A revocable living trust is a very versatile estate planning device that can be the right choice for many people. The first thing that you should know about this type of trust is that you do not have to be extremely wealthy to reap the benefits.
When you convey property into a living trust, you are making the trust the owner of the property, but you would essentially be the trust in a figurative sense. You would continue to control and access the resources as usual.
The idea is to use the trust for estate planning purposes, so you have to account for the things that take place after your passing. In the trust declaration, you name a successor trustee to act as the administrator, and your heirs would be the beneficiaries.
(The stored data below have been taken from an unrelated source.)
Formula & Symmetry & System & Functional & Remark & Result \\
\hline
amorphous oxide with a metal composition of In:Ga:Zn = 1:3:6 & - & O atom (of a hydroxyl; neighbours Ga at 1.89 Å (which has 4 O), Zn at 1.99 Å (4 O), Zn at 2.12 Å (5 O); H at 0.981 Å; 0.98 Å from the defect) at interstitial H (charge -1; as a hydroxyl; nearest metals Ga at 2.3 Å, Zn at 2.4 Å, Zn at 2.5 Å, Zn at 2.6 Å and Zn at 2.6 Å) & LAK ΔSCF on r2SCAN geometries & a learned potential made the glass; metals trap two of the electrons, and in HSE06 such forms are almost never as stable as charge +1; includes a lasting rearrangement of the glass; without the cell's charged background, about 0.2 eV higher per unit of positive charge & oxygen 1s core-level binding energy minus its mean value in the film without defects 1.87 eV \\
formation of the neutral complex [Ni(CO$_{3}$)(H$_{2}$O)$_{4}$] from [Ni(H$_{2}$O)$_{6}$]²⁺ and CO$_{3}$²⁻ with release of 2 H$_{2}$O in aqueous solution & - & ligand, in any protonation state: carbonate & ωB97M-V/SMD//B3LYP-D4 with no outer waters & this method missed its lab check; the method's mean absolute error on like measurements is 8.1 log units & log10 of the stability constant at 25 °C 17.5; standard Gibbs free energy of reaction at 25 °C -99.9 kJ mol⁻¹ \\
gas-phase DI channel e⁻ + SiH$_{2}$(NiPr$_{2}$) → 2e⁻ + SiH(NiPr$_{2}$)⁺ + H & - & - & r2SCAN-D4//ωB97X-D3(BJ) & not checked against measurements & thermodynamic threshold (T = 0 K) 9.76 eV \\
β-Si3N4(0001) with 6.0 OH and 6.0 NH per nm² & - & reaction Ru(dmbd)(CO)3 → Ru(dmbd)(CO)2* + CO (Ru(dmbd)(CO)3 = tricarbonyl(2,3-dimethylbutadiene)ruthenium), 1.50 nm² cell, gas at 10 Pa & transition-state theory on HSE06-D3(BJ)//r2SCAN+rVV10 & not checked against measurements; the slab has a lower form; with estimated vibrations & Arrhenius activation energy of the gaseous product's desorption step, 250 °C 0.14 eV; log10 k$_{des}$ (k$_{des}$ in s⁻¹) for the gaseous product at 250 °C 11.9 \\
LaRu$_{4}$B$_{4}$ & P4$_{2}$/n & at the r2SCAN equilibrium geometry & r2SCAN + Boltzmann transport with a constant mean free path & this method missed its lab check & ordinary Hall coefficient for B ∥ a and ω$_{cτ}$ ≪ 1 at 295 K (R$_{H}$ < 0 for electrons) 6.13 ×10⁻¹⁰ m³/C; low-field ordinary R$_{H}$ (295 K, H ∥ c) 2.15 ×10⁻¹⁰ m³/C; ordinary ⟨R$_{H}$⟩ (295 K, B → 0, orientation average) 4.80 ×10⁻¹⁰ m³/C \\
gas-phase reaction Te(OtBu)2 + H2O → Te(OH)(OtBu) + tBuOH & - & - & CCSD(T)//ωB97M-V & not checked against measurements; the barrier from the reactants' complex may be much higher & single-step enthalpy barrier at 298 K from separated reactants 64.0 kJ mol⁻¹ \\
aqueous-phase Ge–H bond cleavage by H2O in a GeH(GeH$_{3}$)$_{2}$–H cluster representing germanium & - & pure water, 6 explicit water molecules added, direct reaction, no adduct formed & ωB97M-V/SMD//B3LYP-D4 & this method missed its lab check & complexation free energy at 25 °C (reactant complex minus separated reactants) 19.7 kJ mol⁻¹; ΔG‡ vs. separated reactants (Ge–O formation, Ge–H cleavage, H transfer, 25 °C) 192.5 kJ mol⁻¹; ΔG$_{PC}$ relative to isolated reactants (T = 25 °C) 21.4 kJ mol⁻¹ \\
amorphous Al2O3 with 7.2 OH per nm² & - & reaction [C5H7O2]* + Mo(C6H6)2 → [C5H7O2]Mo(C6H6)* + C6H6 at a full inhibitor layer of acetylacetone (enol) (bound by Hacac + OH* → C5H7O2* + H2O; 3.6 per nm²), 1.11 nm² cell, gas at 10 Pa & transition-state theory on r2SCAN+rVV10 & not checked against measurements; a structure isn't fully relaxed; from a constrained structure, not a true saddle; one patch of a glass that a learned potential made; the slab has a lower form; the top may be a constrained point on the way into the layer; the true top may be higher; with estimated vibrations & lg of the reactive collision probability at the surface at 250 °C -16.3 \\
amorphous oxide with a metal composition of In:Ga:Zn = 1:1:4 & - & O atom (bonded to 1 In, 1 Ga and 1 Zn; to 1 In, 1 Ga and 2 Zn without the defect; 3.77 Å from the defect) at interstitial H (charge +1; as a hydroxyl; nearest metals Ga at 2.4 Å, Zn at 2.6 Å, In at 2.6 Å, Ga at 3.1 Å and Ga at 3.5 Å) & DFT-r2SCAN & such values missed their lab check; a learned potential made the glass; the sign means little, as η is near 1 & ¹⁷O quadrupolar coupling constant C_Q 3.23 MHz; asymmetry parameter η of the electric field gradient tensor 0.97 \\
reaction MoCp2Cl2* + B* → MoCp2Cl* + BCl* on Mo(110) & - & - & RPBE//rev-vdW-DF2 & the barrier may be far too high, as the path may not begin at the reactant's lowest pose & activation energy relative to the separately adsorbed reactants 1.25 eV \\
Cu(111) (clean surface) & - & Cl atom (bonded to Sb) of intact adsorbed SbCl3, coverage 1.14 × 10¹⁴ cm⁻² & r2SCAN on r2SCAN+rVV10 geometries & at best metastable, as a reacted form is lower & Q$_{Bader}$ of Cl (ground state) -0.52 e \\
silicon-doped Hf$_{0.5}$Zr$_{0.5}$O$_{2}$ in the polar Pca2_1 phase, Si on 6.25% of cation sites & - & (111) thin film under 0% epitaxial strain, equal biaxial, one Hf$_{15}$Zr$_{15}$Si$_{2}$O$_{64}$ SQS supercell, single-domain, Cartesian 1 along the longest lattice vector of the polar cell, 3 along +P with fluorite as the zero of polarization & DFT-r2SCAN & not checked against measurements & elastic stiffness C$_{44}$ 80 GPa; elastic stiffness C$_{55}$ 1 GPa; elastic stiffness C$_{66}$ 89 GPa \\
missing O atom at the (100) 180° domain wall of ferroelectric orthorhombic HfO$_{2}$ (space group Pca2₁) & - & with the tetragonal pattern reversed and the polar layers in register, charge 0, defect at (0.25, 0.25, 0.25) of the non-polar parent's cell, 4-fold O site, one defect per 51 Å² of wall, wall moving with oxygen crossing the cation plane & LDA on r2SCAN+rVV10 geometries & not checked against measurements & barrier to the wall stepping through the defect in the more favourable direction 0.083 eV; migration barrier for the domain-wall step through the defect, harder direction 0.256 eV; maximum cumulative energy rise as the domain wall passes the defect, easier direction 0.256 eV; highest overall energy barrier for domain-wall motion past the defect in the harder direction 0.257 eV; domain-wall motion barrier without the defect, for the same wall area 0.124 eV \\
an O vacancy in amorphous In-Ga oxide (In:Ga = 1:5) & - & mean over sites & HSE06 (relaxed in HSE06) + transition-state theory with r2SCAN prefactors & a learned potential made the glass; not checked against measurements; only 12 of 32 sites gave a value; in r2SCAN it would probably ionise first at most sites; a larger cell would probably lower r2SCAN's barrier at most sites & log10(rate/s⁻¹) at T = 100 °C, vacancy migration by the lowest-barrier single hop, charge 0 -12.5; log10(rate/s⁻¹) at T = 250 °C, vacancy migration by the lowest-barrier single hop, charge 0 -4.8; log10(rate/s⁻¹) at T = 400 °C, vacancy migration by the lowest-barrier single hop, charge 0 -0.5 \\
the gas-phase dissociative ionization e⁻ + TaOCl → TaCl + O⁺ + 2 e⁻ & - & - & PBE0-D3(BJ)//ωB97X-D3(BJ) & not checked against measurements; a ground state's spin is unsure; lacks the spin-orbit correction & thermodynamic threshold (T = 0 K) 22.05 eV \\
Σ11 (441)/(-2-25)[1-10] asymmetric tilt grain boundary in diamond-cubic Si & - & - & DFT-r2SCAN & not checked against measurements & grain boundary energy 0.730 J/m²; grain boundary expansion (excess volume per unit area) 0.06 Å \\
Si(001)–SiO$_{2}$ interface model 2 & - & Si atom (bonded to 3 O at 1.61 to 1.65 Å and 1 Si at 2.49 Å; 1.2 Å from the defect's centre; 5.6 Å into the amorphous SiO2 from the interface) at an O vacancy (charge 0; 5.2 Å into the amorphous SiO2 from the interface) in a stack & r2SCAN ΔSCF on HSE06 geometries & atoms' shifts narrowly missed their lab check; one small model of the interface; the frozen core made Si's shifts 12% too large in test molecules & Si 2p core-level shift relative to the same atom in the defect-free structure -0.66 eV \\
wurtzite zinc oxide & P6$_{3}$mc & Li$_\text{i}$-S$_\text{O}$ associate, in the q = +1 charge state & DFT-r2SCAN & such values missed their lab check & initial-state O 1s core-level binding-energy shift relative to the perfect crystal, averaged over 2 atoms 2.3 Å from the defect center 0.60 eV; initial-state O 1s core-level binding-energy shift relative to the perfect crystal, averaged over 2 atoms 2.7 Å from the defect center 0.53 eV; initial-state ΔBE(O 1s) vs. defect-free crystal (single atom at r = 3.1 Å from defect center) 0.61 eV; initial-state ΔBE(O 1s) vs. defect-free crystal (single atom at r = 4.0 Å from defect center) 0.32 eV \\
bare rutile GeO2(110) & - & recoil ejection of O from the surface, momentum imparted along the outward normal to the topmost atom, O, held to the surface by 2 O-Ge bonds, 1.07 nm² surface cell at 0 K & DFT-r2SCAN & on a coarse k-mesh that may miss the band edges & calculated E$_{g}$ (slab, before recoil) 2.21 eV \\
amorphous oxide with a metal composition of In:Ga:Zn = 2:1:2 & - & Zn atom (with a share of the trapped electrons; neighbours O at 1.92, 1.97 and 2.08 Å; nearest metal Zn at 2.41 Å; 2.92 Å from the defect) at an O vacancy holding one H (charge -1; as H on metal; the missing O was bonded to 2 In and 2 Zn; nearest metals In at 2.2 Å, In at 2.2 Å, Zn at 2.5 Å, Zn at 2.9 Å and Zn at 3.0 Å) & LAK ΔSCF on r2SCAN geometries & not checked against measurements; a learned potential made the glass; it may ionize in a larger cell; metals trap two of the electrons, and in HSE06 such forms are almost never as stable as charge +1; includes a lasting rearrangement of the glass; without the cell's charged background, about 0.2 eV higher per unit of positive charge & zinc 2p core-level binding energy minus its mean value in the film without defects -0.48 eV \\
single Ru adatom at a square-microfacet (A-type) step on Ru(0001) with Sb occupying every third site along its edge & - & - & r2SCAN+rVV10 & the adatom is metastable, as it's lower once it enters or rearranges the surface; functionals disagree on its spin; the slab's magnetism may be an artefact; the added element's arrangement is assumed & total-energy difference, adatom at the base of the step minus adatom on the terrace -1.289 eV \\
bare RuAl(110) & - & C atom (in CH3S; bonded to 3 H and S) of reacted MeSH (split into CH3S (on Ru) and H (on Ru)), coverage 1.00 per nm² & r2SCAN on r2SCAN+rVV10 geometries & other products may be lower & Q$_{Bader}$ of C (ground state) -0.14 e; Q$_{Bader}$ of C (final state, incl. core-hole charge) -1.13 e; increase in the adsorbate's Bader electron population with the core hole (an overestimate of the charge transfer) 0.63 \\
SiC (silicon carbide) & F$\bar{4}$3m & [110] tensile deformation with full transverse and shear relaxation & DFT-r2SCAN & - & true axial stress σ$_{t}$ under 30% tensile strain 57.0 GPa; true axial stress σ$_{t}$ under 32.5% tensile strain 56.9 GPa; true axial stress σ$_{t}$ under 35% tensile strain 56.4 GPa; true axial stress σ$_{t}$ under 37.5% tensile strain 55.4 GPa \\
defect complex of an oxygen vacancy and an added nitrogen atom near the a-Al$_{2}$O$_{3}$/a-In$_{3}$GaZn$_{2}$O$_{8}$ heterointerface & - & in the amorphous In$_{3}$GaZn$_{2}$O$_{8}$, 6.7 Å away from interface 2 & DFT-HSE06 & one site in one model; a metastable level; the glass itself may hold the carrier; includes a wider rearrangement of the stack; an unsure charge correction; this method missed its lab check & ε(+4/+3) − E$_{VBM}$, a-In$_{3}$GaZn$_{2}$O$_{8}$ 1.93 eV \\
bixbyite indium oxide & - & point defect B$_\text{i}$ & DFT-r2SCAN & - & net atomic charge of B from Bader analysis, defect charge state +3 2.41 e \\
HexSH adsorbed on dried amorphous SiO2, with strained, exposed Si and 1.4 free OH per nm² & - & molecular adsorption, coverage 0.69 nm⁻² & r2SCAN+rVV10 & one small patch, and a learned potential made the glass; the surface is metastable, as it has a lower form & Q$_{Bader}$(adsorbate), net 0.11 e; adsorption-induced vacuum level shift -0.70 eV \\
Al(CH3CH(CH2)CH3)2Cp adsorbed on Al/Sc-terminated Al3Sc(111) & - & - & optB88-vdW//rev-vdW-DF2 & the same calculation in rev-vdW-DF2 missed its lab check on binding energies & harmonic Gibbs free energy of adsorption at 10 Pa and 200 °C -0.18 eV; harmonic Gibbs free energy of adsorption at 10 Pa and 300 °C 0.14 eV; harmonic Gibbs free energy of adsorption at 10 Pa and 400 °C 0.45 eV \\
P42/nmc tetragonal Hf$_{0.5}$Zr$_{0.5}$O$_{2}$, Sc on 12.5% of cation sites, compensating O vacancies on 3.12% of O sites & - & σ = 0, single SQS configuration, Hf$_{14}$Zr$_{14}$Sc$_{4}$O$_{62}$ & DFT-HSE06 & not checked against measurements & shortest axis of the pseudocubic unit cell 5.063 Å; second-longest pseudocubic lattice parameter 5.066 Å; longest cell edge in the pseudocubic setting 5.142 Å \\
aqueous half-reaction [V(H2O)6]³⁺ + e⁻ ⇌ [V(H2O)6]²⁺ & - & - & ωB97M-V/SMD//B3LYP-D4 with 12 explicit outer waters & the method's mean absolute error on like measurements is 0.19 V & standard-state reduction potential referenced to SHE -0.19 V \\
rock-salt titanium nitride & Fm$\bar{3}$m & point defect Ni$_\text{Ti}$ & RPBE & not checked against measurements & P$_{min}$, lowest principal value of the elastic dipole tensor P$_{ij}$ (P > 0 for expansion) 1.0 eV; intermediate eigenvalue of the elastic dipole tensor (positive for lattice expansion) 1.0 eV; elastic dipole tensor, max. principal value (> 0 for expansion) 4.0 eV \\
NbCl$_{5}$* + SiCl$_{3}$* → NbCl$_{4}$* + SiCl$_{4}$* on NbSi$_{2}$(10$\bar{1}$2) (Si termination) & - & - & harmonic transition-state theory on optB88-vdW//rev-vdW-DF2 & the same calculation in rev-vdW-DF2 missed its lab check on barriers; the surface itself rearranges; a much lower path may exist; further bonds break past the saddle & base-10 logarithm of the per-site forward rate constant in s⁻¹ at 200 °C and unit coverages 0.1; base-10 logarithm of the per-site forward rate constant in s⁻¹ at 300 °C and unit coverages 2.4; base-10 logarithm of the per-site forward rate constant in s⁻¹ at 400 °C and unit coverages 3.9; 300 °C reverse rate constant per site at unit coverages, log10(k/s⁻¹) 5.6 \\
a-AlN & - & reaction Al-N + HCl → Al-Cl + H-N of one molecule with one Al-N bond, at one 1.89 Å bond picked as typical, with the attacked Al bonded to 4 N, and the leaving N to 4 Al at angles of 100°, 121° and 122° to the bond, in the product & r2SCAN+rVV10 & a learned potential made the glass; other bonds change too; the molecule falls apart with no barrier; the attacked bond doesn't fully break & Al–N distance for the scissile bond (attacked to departing atom) 2.03 Å; distance of the molecule's chlorine atom from the attacked aluminum atom 2.47 Å; separation of the migrating hydrogen from the molecule-derived chlorine 2.17 Å; internuclear distance r from the migrating H to the leaving-group N 1.03 Å \\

We are not going to get into all the benefits of living trusts here because we will do it in future blog posts. Right now, what we will do is explain some of the duties of the trustee so you understand how to make the choice when you are putting your plan together.
Someone That You Know
You can name someone you know to act as the trustee as long as the person is an adult who is of sound mind. In fact, under certain circumstances, you may want to make the beneficiary the trustee.
For example, let’s say that you have one son, and you intend to leave him everything that you have left after you are gone. You could make your son the beneficiary, and he could also be the trustee. He would follow the terms of the trust that you recorded and become the owner of the property.
Under other circumstances, you could name a friend or a member of your extended family to act as the trustee. If you go this route, you have to make sure that the person you choose is willing to accept the role, and you should evaluate the person’s anticipated longevity.
The financial acumen of the potential trustee would be another factor to consider, and you have to ask yourself if there will be any conflicts of interest or personal loyalties that could make it hard for the trustee to proceed objectively.
Another option would be to engage the services of a professional trustee. Trust companies and the trust departments of banks provide trustee services.
There is a certain cost involved if you use a professional trustee, but it can be worth it if the trust is well-funded and it is structured to remain intact for an extended period of time.
Succession would not be a factor, and the assets in the trust would be in the hands of a competent financial manager. The inherent organizational oversight is a very good thing, and the trust would be handled in a completely unemotional manner.